Angler lands record largemouth bass
J.J. Schillinger, of Post Falls, recently landed a new catch-and-release record largemouth bass. As an avid bass fisherman, Schillinger was competing in the Panhandle Bass Anglers Fall Open tournament on October 19, when he hooked the 25-inch bass in Cave Lake.
Cave Lake is one of a dozen chain lakes along the Coeur d’Alene river, most of which are known for quality largemouth fishing. J.J.’s new record bass beats the previous record of 23.75 inches set by Dale Stratton at Sawyers Pond (near Emmett) in May 2017.
Catch-and-release records were first available starting in 2016. Records are based on the total length of the fish. While most are never weighed, this one was weighed during the tournament event at 9.7 lbs. That puts it within striking distance of the official certified weight record largemouth bass of 10.9 lbs caught in Anderson Lake, another one of the Coeur d’Alene chain lakes nearby.
Smaller steelhead bag limits extended
On Nov. 15, the Idaho Fish and Game Commission extended the current bag limits for steelhead fishing (one fish per day, three in possession) on portions of the Snake, Salmon and Little Salmon rivers for the 2020 spring steelhead season, which begins January 1.

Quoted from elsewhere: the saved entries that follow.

Relaxed structures: Pnma Fe3C(010) on P63/mmc Ru(0001)

1 cell of Fe3C(010) on 4 of Ru(0001), with [001] along [1-100]; the film is strained by +4.5% and +3.0% in the plane and −4.1% along its normal. The learned potential PET-MAD placed the film on the substrate, for up to three pairs of terminations. DFT then relaxed up to 6 Å on each side of the interface, with the rest of the substrate held and the rest of the film rigid, and the same atoms of each slab alone.

The interface (8 C, 24 Fe and 24 Ru atoms), relaxed in r2SCAN+rVV10:
56
Lattice="0 4.6751 0 -5.3983 0 0 0 0 38.4" pbc="T T F"
Ru -5.397 1.557 7.349
Ru -2.698 1.557 7.349
Ru -4.048 3.895 7.349
Ru -1.349 3.895 7.349
Ru -4.049 0.779 9.401
Ru -1.349 0.779 9.401
Ru -2.699 3.117 9.401
Ru 0 3.117 9.401
Ru -2.7 1.557 11.553
Ru -0.001 1.557 11.553
Ru -4.049 3.895 11.553
Ru -1.35 3.895 11.553
Ru -4.064 0.774 13.701
Ru -1.366 0.775 13.702
Ru -2.712 3.12 13.683
Ru -0.012 3.12 13.684
Ru -2.729 1.544 15.827
Ru -0.03 1.544 15.822
Ru -4.069 3.86 15.824
Ru -1.378 3.86 15.825
Ru -4.107 0.708 17.89
Ru -1.386 0.716 17.892
Ru -0.03 3.14 17.942
Ru -2.725 3.135 17.96
Fe -2.794 1.372 19.846
Fe -0.083 1.525 19.852
Fe -4.143 3.762 20.288
Fe -1.426 3.833 20.268
C -2.608 0.114 21.579
C -5.3 2.823 21.618
Fe -4.243 1.161 21.797
Fe -1.539 1.775 21.777
Fe -3.51 3.4 22.694
Fe -0.811 4.232 22.69
Fe -2.74 1.012 23.66
Fe -0.053 1.951 23.66
C -1.109 0.6 24.82
C -3.808 2.354 24.82
Fe -1.991 3.408 24.82
Fe -4.691 4.221 24.82
Fe -2.73 1.068 25.999
Fe -0.031 1.886 25.999
Fe -3.538 3.405 26.766
Fe -0.839 4.223 26.766
C -2.46 0.016 27.946
Fe -4.277 1.07 27.946
Fe -1.578 1.883 27.946
C -5.16 2.937 27.946
Fe -3.538 3.405 29.125
Fe -0.839 4.223 29.125
Fe -2.73 1.068 29.892
Fe -0.031 1.886 29.892
C -1.109 0.6 31.072
C -3.808 2.354 31.072
Fe -1.991 3.408 31.072
Fe -4.691 4.221 31.072

The strained slab of Pnma Fe3C(010) alone (8 C and 24 Fe atoms), relaxed in r2SCAN+rVV10:
32
Lattice="0 4.6751 0 -5.3983 0 0 0 0 25.6" pbc="T T F"
Fe -3.037 0.843 7.083
Fe -0.34 1.785 7.082
Fe -3.791 3.25 7.847
Fe -1.091 4.053 7.847
Fe -4.534 0.929 8.976
Fe -1.835 1.699 8.977
C -0.054 2.719 9.065
C -2.753 4.584 9.066
Fe -3.815 3.216 10.221
Fe -1.116 4.087 10.221
Fe -3.01 0.874 10.99
Fe -0.31 1.754 10.99
C -1.376 0.437 12.21
C -4.075 2.191 12.21
Fe -2.259 3.245 12.21
Fe -4.958 4.058 12.21
Fe -2.998 0.905 13.39
Fe -0.298 1.723 13.39
Fe -3.806 3.242 14.157
Fe -1.106 4.06 14.157
Fe -4.545 0.907 15.336
Fe -1.845 1.72 15.336
C -0.029 2.774 15.336
C -2.728 4.528 15.336
Fe -3.806 3.242 16.516
Fe -1.106 4.06 16.516
Fe -2.998 0.905 17.282
Fe -0.298 1.723 17.282
C -1.376 0.437 18.462
C -4.075 2.191 18.462
Fe -2.259 3.245 18.462
Fe -4.958 4.058 18.462

The interface (8 C, 24 Fe and 24 Ru atoms), relaxed in r2SCAN+rVV10:
56
Lattice="0 4.6751 0 -5.3983 0 0 0 0 38.4" pbc="T T F"
Ru -5.397 1.557 7.13
Ru -2.698 1.557 7.13
Ru -4.048 3.895 7.13
Ru -1.349 3.895 7.13
Ru -4.049 0.779 9.182
Ru -1.349 0.779 9.182
Ru -2.699 3.117 9.182
Ru 0 3.117 9.182
Ru -2.7 1.557 11.334
Ru -0.001 1.557 11.334
Ru -4.049 3.895 11.334
Ru -1.35 3.895 11.334
Ru -4.058 0.777 13.484
Ru -1.362 0.774 13.487
Ru -2.702 3.124 13.465
Ru -0.002 3.126 13.466
Ru -2.717 1.555 15.615
Ru -0.021 1.565 15.584
Ru -4.045 3.861 15.607
Ru -1.359 3.863 15.606
Ru -4.114 0.739 17.628
Ru -1.363 0.724 17.657
Ru -5.398 3.153 17.728
Ru -2.707 3.141 17.761
Fe -0.189 1.575 19.64
Fe -2.846 1.112 19.652
Fe -0.9 3.96 20.246
Fe -3.613 3.378 20.306
C -4.476 0.421 20.825
C -1.772 2.266 20.827
Fe -2.787 0.888 21.947
Fe -0.079 1.794 21.938
Fe -1.97 3.26 22.598
Fe -4.668 4.082 22.595
C -0.337 2.755 23.842
C -3.034 4.577 23.847
Fe -1.246 0.929 23.871
Fe -3.95 1.727 23.881
Fe -1.971 3.252 25.036
Fe -4.67 4.07 25.036
Fe -2.779 0.915 25.803
Fe -0.08 1.733 25.803
C -4.4 0.447 26.983
C -1.701 2.201 26.983
Fe -3.518 3.255 26.983
Fe -0.819 4.068 26.983
Fe -2.779 0.915 28.162
Fe -0.08 1.733 28.162
Fe -1.971 3.252 28.929
Fe -4.67 4.07 28.929
Fe -1.232 0.917 30.109
Fe -3.931 1.73 30.109
C -0.35 2.784 30.109
C -3.049 4.538 30.109
Fe -1.971 3.252 31.288
Fe -4.67 4.07 31.288

The strained slab of Pnma Fe3C(010) alone (8 C and 24 Fe atoms), relaxed in r2SCAN+rVV10:
32
Lattice="0 4.6751 0 -5.3983 0 0 0 0 25.6" pbc="T T F"
Fe -3.04 0.968 6.996
Fe -0.342 1.62 6.997
C -4.558 0.298 8.023
C -1.859 2.291 8.022
Fe -3.625 3.229 7.969
Fe -0.926 4.035 7.971
Fe -2.797 0.867 9.262
Fe -0.098 1.722 9.262
Fe -2.027 3.211 10.011
Fe -4.726 4.052 10.011
Fe -1.306 0.911 11.232
Fe -4.005 1.677 11.232
C -0.378 2.71 11.218
C -3.077 4.553 11.218
Fe -2.025 3.223 12.417
Fe -4.724 4.041 12.417
Fe -2.833 0.885 13.183
Fe -0.134 1.703 13.183
C -4.454 0.417 14.363
C -1.755 2.171 14.363
Fe -3.572 3.225 14.363
Fe -0.873 4.038 14.363
Fe -2.833 0.885 15.543
Fe -0.134 1.703 15.543
Fe -2.025 3.223 16.309
Fe -4.724 4.041 16.309
Fe -1.286 0.888 17.489
Fe -3.985 1.701 17.489
C -0.404 2.755 17.489
C -3.103 4.509 17.489
Fe -2.025 3.223 18.669
Fe -4.724 4.041 18.669

The interface (8 C, 24 Fe and 24 Ru atoms), relaxed in r2SCAN+rVV10:
56
Lattice="0 4.6751 0 -5.3983 0 0 0 0 38.4" pbc="T T F"
Ru -5.397 1.557 7.314
Ru -2.698 1.557 7.314
Ru -4.048 3.895 7.314
Ru -1.349 3.895 7.314
Ru -4.049 0.779 9.367
Ru -1.349 0.779 9.367
Ru -2.699 3.117 9.367
Ru 0 3.117 9.367
Ru -2.7 1.557 11.518
Ru -0.001 1.557 11.518
Ru -4.049 3.895 11.518
Ru -1.35 3.895 11.518
Ru -2.725 3.125 13.649
Ru -4.077 0.796 13.656
Ru -1.362 0.802 13.651
Ru -0.017 3.125 13.655
Ru -1.4 3.912 15.739
Ru -2.736 1.527 15.752
Ru -0.027 1.528 15.832
Ru -4.1 3.929 15.767
Ru -2.768 3.09 17.79
Ru -0.05 3.122 17.803
Ru -1.421 0.764 17.924
Ru -4.166 0.754 18.154
C -2.529 1.755 19.381
C -5.115 4.514 19.748
Fe -1.497 3.584 19.837
Fe -4.165 2.829 19.973
Fe -0.789 1.355 20.508
Fe -3.435 0.576 20.789
Fe -2.615 3.029 21.802
Fe -0.006 3.835 21.755
Fe -4.699 1.548 22.715
Fe -1.948 0.817 22.807
C -3.722 4.455 22.89
C -1.029 2.621 23.041
Fe -2.708 3.121 24.13
Fe -5.381 4.002 24.101
Fe -3.504 0.822 24.862
Fe -0.805 1.639 24.862
C -5.125 0.353 26.041
C -2.426 2.107 26.041
Fe -4.243 3.161 26.041
Fe -1.544 3.975 26.041
Fe -3.504 0.822 27.221
Fe -0.805 1.639 27.221
Fe -2.696 3.159 27.988
Fe -5.395 3.977 27.988
Fe -1.957 0.824 29.167
Fe -4.656 1.637 29.167
C -1.075 2.691 29.167
C -3.774 4.445 29.167
Fe -2.696 3.159 30.347
Fe -5.395 3.977 30.347
Fe -3.504 0.822 31.114
Fe -0.805 1.639 31.114

The strained slab of Pnma Fe3C(010) alone (8 C and 24 Fe atoms), relaxed in r2SCAN+rVV10:
32
Lattice="0 4.6751 0 -5.3983 0 0 0 0 25.6" pbc="T T F"
Fe -4.34 3.01 7.168
Fe -1.642 3.855 7.168
C -5.285 0.039 7.315
C -2.586 2.151 7.315
Fe -3.624 0.685 8.076
Fe -0.924 1.505 8.075
Fe -2.758 3.065 9.113
Fe -0.059 3.799 9.113
Fe -2.066 0.721 10.147
Fe -4.765 1.468 10.148
C -1.143 2.501 10.283
C -3.842 4.364 10.283
Fe -2.8 2.995 11.461
Fe -0.101 3.869 11.461
Fe -3.607 0.685 12.21
Fe -0.907 1.503 12.21
C -5.228 0.217 13.39
C -2.529 1.971 13.39
Fe -4.346 3.025 13.39
Fe -1.646 3.839 13.39
Fe -3.607 0.685 14.569
Fe -0.907 1.503 14.569
Fe -2.799 3.023 15.336
Fe -0.1 3.841 15.336
Fe -2.06 0.688 16.516
Fe -4.759 1.501 16.516
C -1.177 2.555 16.516
C -3.876 4.309 16.516
Fe -2.799 3.023 17.695
Fe -0.1 3.841 17.695
Fe -3.607 0.685 18.462
Fe -0.907 1.503 18.462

According to Jim Fredericks, Fisheries Bureau Chief for Idaho Fish and Game, the hatchery steelhead return in the Snake and Salmon rivers is high enough to continue allowing anglers limited harvest opportunities.
As a result of coordinated management actions with tribal and state partners, and additional emergency measures in Idaho, it now appears that returns will be sufficient to meet broodstock targets for Clearwater River hatcheries as well.
Fish and Game is projecting that there could be about 1,000 of the smaller A-run steelhead in the Clearwater River system that will be in excess of broodstock needs, and Fish and Game managers will continue to coordinate with partners.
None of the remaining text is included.